Thoughts
NVIDIA first properly addressed the need to toggle between integrated and dedicated mobile graphics on mid-to-high-end notebooks with its Switchable Graphics technology, released in 2007.The reason for debuting the technology still lies with the fact that discrete mobile GPUs (mGPUs) are considerably better at rendering games and running GPU-accelerated workloads than their integrated counterparts, but the cost of doing so is manifested in greater power-draw and shorter battery life. Not a problem when on the mains power, yet very pertinent if mains-free.
When running a laptop in battery mode, Switchable Graphics aims to strike an optimum balance by switching off the mGPU when its heavy-duty performance is not required, so whilst the latest iteration of the technology offers a one-touch solution, there exist significant drawbacks that may not be obvious to the novice user - screen flicker, transition time, and the need, sometimes, to manually toggle states are to name but three.
Hoping to simplify matters with a transparent, intuitive system, NVIDIA is rolling in Optimus technology into a number of NVIDIA mGPU-powered premium laptops, to be made available to the public in summer 2010.
On a hardware level, Optimus works by having commonality in how the IGP and mGPU display the output, where, put very simply, the discrete card uses the IGP's video-transport system when activated but is switched off at all other times.
The benefit of such an approach, as we have observed, is a system where the user is completely oblivious as to how the output is generated. GPU-heavy tasks are run on the mGPU and basic imagery on the IGP, with the notebook resorting to the lower-power IGP whenever possible, to increase mobile battery life.

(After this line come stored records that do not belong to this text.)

- Rb3K2AgBiSb (R3m): mBEEF volume 41.3 Å³ per atom
- MgZn4Se3Te2 (Cm), -1% biaxial strain in the (001) plane: r2SCAN lattice constant a 13.69 Å, lattice constant b 4.140 Å, lattice constant c 10.26 Å, density 5.067 g/cm³, mean distance to the nearest neighbour 2.496 Å, shortest distance from Zn to its first shell of neighbours 2.441 Å
- Al3GaP2As2 (Amm2), -0.8% uniaxial strain along [100]: r2SCAN static dielectric constant 10.4
- ZrSn2S5Se (P3m1): r2SCAN+D3(BJ) formation energy -0.97 eV per atom
- MgYRh4 (F-43m): PBEsol lowest optical phonon at the zone centre (negative if imaginary) 59.88 cm⁻¹, electron-phonon coupling constant λ 0.516, electrons' mean free path at 300 K 3.942 nm
- CoRh2Au (I-4m2): HSE06 theoretical band gap 0.00 eV
- MoSeTe (P63mc): optB88-vdW (remark: doubtful: it includes the strain energy of another functional's geometry) formation energy -0.26 eV per atom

After a hands-on play with an Optimus-toting ASUS laptop we come away with a positive impression. This isn't ground-breaking tech; it won't make your games run faster or your laptop to have increased battery life if running solely on the IGP. Rather, Optimus helps premium laptops to function the way they were designed to do.
The technology will be rolled into next-generation ION and future iterations of a broad range of mobile NVIDIA GPUs. We just hope that NVIDIA extends it to the desktop, as well, because saving power is a selling point, and it may help NVIDIA shift a few extra GeForce cards to boot.
Optimus is easy-to-understand NVIDIA-only technology that makes sense. Its very success is the transparency - something that will give NVIDIA's marketing team a few headaches. From what we have seen, it works, and works well, and should sound the death-knell to previous iterations of Switchable Graphics.
Bottom line: the £750 laptop that you could purchase in August 2010 may be outfitted with Optimus technology, but, if NVIDIA succeeds, you may never know it's there.